Amid talent crunch, Microsoft looks to keep talent through pay hikes, bonuses

Amid talent crunch, Microsoft looks to keep talent through pay hikes, bonuses

Redmond is scrambling to keep workers in the fold amid tempting wage increases from rivals as tech talent becomes harder to find.

Satya Nadella (Microsoft)

Satya Nadella (Microsoft)

Credit: Microsoft

Under tremendous pressure to attract and retain talent, Microsoft is boosting worldwide compensation for employees to remain competitive with some of its big-tech rivals, including Amazon and Meta.

Redmond plans to nearly double its global budget for merit-based salary increases, and increase its range for annual stock-based compensation by at least 25 per cent for employees at the senior director level and below, according to a GeekWire report.

“Specifically, we are nearly doubling the global merit budget,” Microsoft CEO Satya Nadella told employees in an email Monday morning. 

“Merit budgets will vary by country, based on local market data, and the most meaningful increases will be focused where the market demands and on early to mid-career levels. We are also increasing Annual Stock ranges by at least 25 per cent for all levels 67 and below.”

The reference to “levels 67 and below” refers to employees up to senior directors, according to Geekwire.

“This increased investment in our worldwide compensation reflects the ongoing commitment we have to providing a highly competitive experience for our employees,” a Microsoft spokesperson said in an email reply to Computerworld.

Microsoft’s pay increases follow similar moves by Apple and Alphabet, which have targeted select groups of employees in the software and hardware engineering departments, according to reports.

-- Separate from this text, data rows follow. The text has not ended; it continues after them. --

# Polymorphs under pressure: Zr2Si3Se9O, polymorph S1

DFT here is VASP in r²SCAN+rVV10.

The nominal charges in Zr2Si3Se9O are Zr +4, Si +4, Se -2 and O -2.

## The polymorphs of Zr2Si3Se9O under pressure

Pressure favours the denser polymorph, since its free energy rises at a rate equal to its volume. All are counted from S1, which has the lowest free energy at 300 K among those calculated in DFT, though it need not have the lowest static energy. To first order, one that lies ΔF above it and differs in volume by ΔV overtakes it at P = −ΔF/ΔV, where one GPa times one Å³ is 6.2415 meV. The static energy ΔE gives a second estimate, without vibrations or the orderings' entropy.

No new runs are needed for this. A static energy is that of the polymorph's lowest state, as it was relaxed for the ranking in r²SCAN+rVV10, with no spin–orbit coupling, and a volume is the mean over its states by their shares at 300 K. The free energies are those of the polymorphs' ranking, which adds the learned potential's harmonic vibrations and the orderings' entropy to DFT's energies. A relaxation settles a volume only roughly, so a ΔV within a chosen 0.5%, here 0.13 Å³/atom, is taken to leave the crossing unresolved.

| polymorph | volume (Å³/atom) | ΔV (Å³/atom) | ΔF at 300 K (meV/atom) | static ΔE (meV/atom) | crossing at 300 K (GPa) | static crossing (GPa) |
| --- | --- | --- | --- | --- | --- | --- |
| S1 | 25.991 | 0.000 | 0.00 | 0.00 | — | — |
| S2 | 26.392 | +0.401 | +2.96 | +3.16 | none | none |
| S3 | 26.464 | +0.473 | +3.10 | +3.42 | none | none |
| S4 | 26.381 | +0.390 | +3.23 | +3.92 | none | none |
| S5 | 26.595 | +0.604 | +4.86 | +5.50 | none | none |
| S6 | 26.223 | +0.232 | +4.86 | +5.04 | none | none |
| S7 | 26.853 | +0.862 | +5.21 | +5.51 | none | none |
| S8 | 27.152 | +1.161 | +6.50 | +6.88 | none | none |
| S24 | 29.270 | +3.279 | +11.24 | +11.88 | none | none |
| S317 | 24.323 | -1.668 | +31.17 | +32.20 | 2.99 | 3.09 |

Each polymorph's free energy at 300 K against its static volume, both counted from those of S1. Pressure favours the points to the left. A dashed line leads to each polymorph that takes over, and its steepness is proportional to the pressure at which it does.

First order neglects that two polymorphs may compress differently, so it holds only at a pressure that is small beside the bulk modulus. That of S1 is 16.0 GPa, and the order is followed to a fifth of it, 3.2 GPa. At 300 K, S317 takes over from S1 at 31.17/(1.668 × 6.2415) = 2.99 GPa. Moving their difference in volume by 0.13 either way makes that 2.78 to above 3.2 GPa, and each meV per atom of error in their free energies moves it by 0.10 GPa.

warning: A takeover at over about a twelfth of the bulk modulus can be far off in first order, or not happen at all. The less dense polymorph is often the softer, so the difference in volume shrinks under pressure, which no range here covers.

### How far to trust it

The thermal terms are the learned potential's and harmonic, which is poor for a polymorph with soft modes, and nothing here measures their error. The volumes are static ones at rest, so thermal expansion is left out. Only polymorphs that were calculated in DFT are compared, so a denser one that is high at rest would be missed, and so would decomposition into other compounds.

In December 2021, Apple gave select hardware, software, and silicon design, and operations managers stock bonuses ranging from US$50,000 to $180,000 in order to stop defections to Facebook’s Meta, according to Bloomberg.

In March, the company handed out a second round of stock-based bonuses to some staffers in amounts of up to $200,000, Bloomberg reported.

Microsoft is reportedly most concerned about employees leaving for Amazon, which doubled its compensation cap from $160,000 to $350,000 earlier this year, Bloomberg reported in February.

Microsoft, however, has been keenly focused on upping its video game prowess, meaning it wants more developers for its gaming efforts, specifically. In January, Microsoft acquired Activision, the maker of Call of Duty, World of Warcraft, and Candy Crush for a record $68.7 billion. The acquisition positioned Microsoft at the front of the gaming industry and possibly the virtual reality metaverse.

Compensation matters, particularly with younger employees, according to a new report by Robin Powered, a workplace management software maker. 

Its survey of 600 Gen Z employees revealed that most who were ready to leave their positions now said the reasons driving their plans included more money (53 per cent), a better fit elsewhere (33 per cent), a promotion (30 per cent), and better workplace culture (24 per cent). Additionally, 74 per cent of those surveyed indicated they were willing to stay in their current jobs for up to a 20 per cent raise.

By 2025, Gen Z — the 72 million people born between 1997 and 2012 — will make up about a third of the workforce, according to Robin.

"When we asked Gen Z employees how important happiness was to them in their job, a shocking 44 per cent reported that they would stay in a job they weren’t happy, provided the salary was satisfying, yet another 47 per cent would choose happiness over money," Robin Powered said in its report.

About one in five organisations (18 per cent) plan to add at least one extra salary increase this year, according to research firm Gartner. A little more than one-third (36 per cent) of 122 companies that responded to Gartner’s April survey indicated they hadn’t decided yet whether to offer additional increases. 

And one in three organisations plan on ad-hoc salary reviews this year, compared to the standard annual review, Gartner’s survey showed.